* Exercise objective: Please return each of the entries that follow, unchanged in every word.

---------------

Calculated properties

Q: What does DFT-r2SCAN give for Li6ZnO4 (P42/nmc)?
A: The lattice thermal conductivity along the most conductive direction at room temperature (BTE, r2SCAN) is 6.22 W m⁻¹ K⁻¹.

Compound	Space group	System	Functional	Remark	Result	observed
tetragonal SnSeS	P4/mbm	-	PBEsol	-	calculated band gap 0.00 eV	SnSeS (alloy, P-3m1): band gap = 1.59 eV (nanostructure, diffuse reflectance)
cubic Co4RhTa	F-43m	-	HSE06	doubtful	formation energy per atom -0.24 eV atom⁻¹	-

---------------

* Solution below:
Calculated properties

Q: What does DFT-r2SCAN give for Li6ZnO4 (P42/nmc)?
A: The lattice thermal conductivity along the most conductive direction at room temperature (BTE, r2SCAN) is 6.22 W m⁻¹ K⁻¹.

Compound	Space group	System	Functional	Remark	Result	observed
tetragonal SnSeS	P4/mbm	-	PBEsol	-	calculated band gap 0.00 eV	SnSeS (alloy, P-3m1): band gap = 1.59 eV (nanostructure, diffuse reflectance)
cubic Co4RhTa	F-43m	-	HSE06	doubtful	formation energy per atom -0.24 eV atom⁻¹	-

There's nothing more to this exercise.